Thursday, January 26, 2012

A Little Pride Goes a Long Way

As a parent, I am forever expressing pride in my children: to them, to my parents, to my coworkers, to anyone who stands still long enough to hear stories of their unmatched brilliance. What I do not do often, and should, is express pride in my husband.

The marital relationship does not necessarily lend itself to the constant stream of glowing acknowledgements that are omnipresent in the child-parent conversation. I praise my kids for assembling puzzles, clearing dinner dishes, and holding a bottle independently, and I feel a surge of pride every time they do these things. I think it would border on patronizing if I praised Chef Matt every time he used his fork at the dinner table.

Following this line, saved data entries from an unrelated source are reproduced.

Formula & Symmetry & Method & Result \\
\hline
La8InGa2 & C2/m, #12 & r2SCAN meta-GGA & In-site Vzz 6.72 ×10²¹ V/m²; In quadrupolar asymmetry parameter ηQ 0.06; In quadrupolar coupling constant CQ (absolute value) 125 MHz; max. NQR freq. (In) 20.9 MHz; Ga-site Vzz 7.36 ×10²¹ V/m²; Ga quadrupolar asymmetry parameter ηQ 0.11 \\
NaPb2NpBr8 & P2/m, #10 & r2SCAN+U & magnitude of the spin contribution to the neptunium magnetic moment in the presence of SOC 3.65 μB; net spin magnetic moment including spin–orbit interaction 3.88 μB per formula unit \\
La2IrAgGa & P2_1/m, #11 & r2SCAN meta-GGA & Ag-site Vzz 10.4 ×10²¹ V/m²; Ag quadrupolar asymmetry parameter ηQ 0.39; Ga-site Vzz -9.34 ×10²¹ V/m²; Ga quadrupolar asymmetry parameter ηQ 0.48; Ga quadrupolar coupling constant CQ (absolute value) 38.6 MHz; max. NQR freq. (Ga) 20.0 MHz \\
Ca2MgSn5 & Pbam, #55 & r2SCAN meta-GGA & average Bader volume of Ca 14.3 Å³; average Bader volume of Mg 9.3 Å³; average Bader volume of Sn 34.0 Å³ \\
Sc5PtIn4 & P4/mmm & r2SCAN meta-GGA & Sc 3d partial density of states at the Fermi level per eV per Sc atom 0.82; Pt 5d partial density of states at the Fermi level per eV per Pt atom 0.23; In 5s partial density of states at the Fermi level per eV per In atom 0.026; In 5p partial density of states at the Fermi level per eV per In atom 0.23 \\
Ca2ZrIr3 & P63/mmc & r2SCAN meta-GGA & nearest-neighbour Ir–Ir distance 2.68 Å; first-neighbor distance r(Zr–Ir) 2.70 Å; nearest-neighbour Ca–Ca distance 2.95 Å \\
SO3 & P2_1/c, #14 & r2SCAN+rVV10 shifted to the HSE06 gap & refractive index at 589 nm for light polarized almost perpendicular to the bc plane 1.65; real part of the refractive index for E ∥ b at 589 nm 1.67; n at 589 nm along the indicatrix axis 6° from the crystallographic c axis 1.67 \\
CeCoAl4 & Pmma, #51 & r2SCAN meta-GGA & Ce magnetic moment 0.91 μB; Co magnetic moment 0.04 μB \\
Ti2TaMo2 & R-3m, #166 & r2SCAN meta-GGA & mean imaginary dielectric constant ε₂ due to interband transitions at wavelengths of 800 to 2500 nm 54 \\
CaScBi & I4/mmm, #139 & HSE06 hybrid DFT & calculated bandgap 0.00 eV \\
K2Mg3S4 & P2/c & r2SCAN+rVV10 & average volume per atom 24.7 Å³ per atom \\
MgHgS2 & Cm & r2SCAN meta-GGA & average volume per atom 22.2 Å³ per atom \\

But even though I do not feel a burst of pride for his every minor accomplishment, I think it is important that he knows I am proud of him, too. All of us need to know that our lives and work are appreciated, and that we give someone cause to boast a little to someone else.

This week, Matt cooked a spread of appetizers for an event at my work. It was small, perhaps 30 people, and held in a museum classroom with little pomp or circumstance. But as he always does when food is involved, he delivered, with care and class and creativity.

He arranged brie and manchego alongside blueberries and golden raisins. He seared and chilled strips of filet, and sandwiched them between crostinis and horseradish cream. He spread spicy cream cheese over homemade crackers, and topped them with roasted peppers and thinly sliced apples.

It was a beautiful spread. He worked with such precision, and projected such professionalism in his chef's whites.

And I was very proud. I could see my colleagues and their guests enjoying and exclaiming and going back for more, and I wanted to walk around to everyone, tap them on the shoulders, and say, "Isn't that delicious? My husband made it."

I am gushing a little here, but honestly, when was the last time someone told you that they were really proud of you? We do not hear it as often as we might have as children, when we were formulating skills and self-esteem. I argue that we need it just as much as adults, that it validates our hard work, which often goes unnoticed, and gives our self-worth a boost.

I charge you all, then, to express pride more often to the people you love who are not your kids. It will make their day. I will start it off: Honey, I am proud of you. You make awesome food.